■ What the exercise asks ■
Could you copy every line from the material below in which "magnetization" appears?

═══ Supplied records ═══

Simulation summary

ScGa$_{15}$O$_{24}$ (space group R3) was studied in HSE06, where its computed E$_g$ (with SOC) equals 4.76 eV, its ρ equals 6.27 g/cc and its ΔE vs. competing phases equals 38 meV atom⁻¹.
skippenite (Bi2TeSe2) (space group R-3m) was studied in HSE06, where its computed E$_g$^dir equals 1.19 eV. Experimentally, Bi2TeSe2 (alloy, R-3m) has a band gap of 0.25 eV (ARPES at 10-80 K).
Ba$_2$InBi$_2$F (space group P2$_1$2$_1$2$_1$) was studied in r²SCAN+rVV10, where its ρ equals 6.88 g/cc, its ΔE vs. competing phases equals -3 meV atom⁻¹ and its cohesive energy per atom equals 3.85 eV atom⁻¹.
Within r2SCAN, CuTiSe2 (space group P21/m) is found to have a maximum atomic magnetic moment μ$_{max}$ of 0.84 Bohr magnetons, a μ$_{0M}$ of 0.15 T, a magnitude of the spin polarization at the Fermi level of 100 % and a lowest energy among non-FM spin configurations, referenced to FM of 5 meV per magnetic atom.
Ba$_2$Sb$_2$O$_5$ (space group Pnma) was studied in r2SCAN, where its magnetization M equals 0.00 μB per atom.
Within r2SCAN, alpha-zirconium monosilicide is found to have a mean E$_{vac}$ for a set of vacancies of 2.49 eV.
Within r²SCAN+rVV10, the (010) surface of Na2Mo3Te4 (space group P-1) is found to have a specific surface energy of 0.41 J m⁻².
Within r2SCAN, LiHf$_3$N$_4$ (space group Pm$\bar{3}$m) is found to have a formation energy from the elements of -1.78 eV atom⁻¹.
Within r2SCAN, the (10$\bar{2}$) face of Lu$_2$TeSIBr (space group P2$_1$/m) is found to have a specific surface energy of 0.12 J m⁻².
Within HSE06, Sc$_2$Ti$_3$O$_9$ (space group R$\bar{3}$c) is found to have a formation energy from the elements of -3.13 eV atom⁻¹.
A neutral O vacancy in Ni2Te3O8 (space group C2/c) (O-rich) was studied in r²SCAN+U, where its defect formation energy equals 3.15 eV.
ordered W$_{0.5}$Mo$_{0.5}$S$_2$ (space group Pnma) was studied in r2SCAN, where its magnetization M equals 0.00 μB per atom.
Within HSE06, NaLa$_3$GeS$_3$ (space group I4$_1$32) is found to have a computed band gap E$_g$ of 0.16 eV.
Within r²SCAN+rVV10, CsIr$_2$Si$_2$ (space group I4/mmm) is found to have a modulus of rigidity of 36 GPa and a Young modulus of 87 GPa.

═══

■ Result for this exercise ■
Ba$_2$Sb$_2$O$_5$ (space group Pnma) was studied in r2SCAN, where its magnetization M equals 0.00 μB per atom.
ordered W$_{0.5}$Mo$_{0.5}$S$_2$ (space group Pnma) was studied in r2SCAN, where its magnetization M equals 0.00 μB per atom.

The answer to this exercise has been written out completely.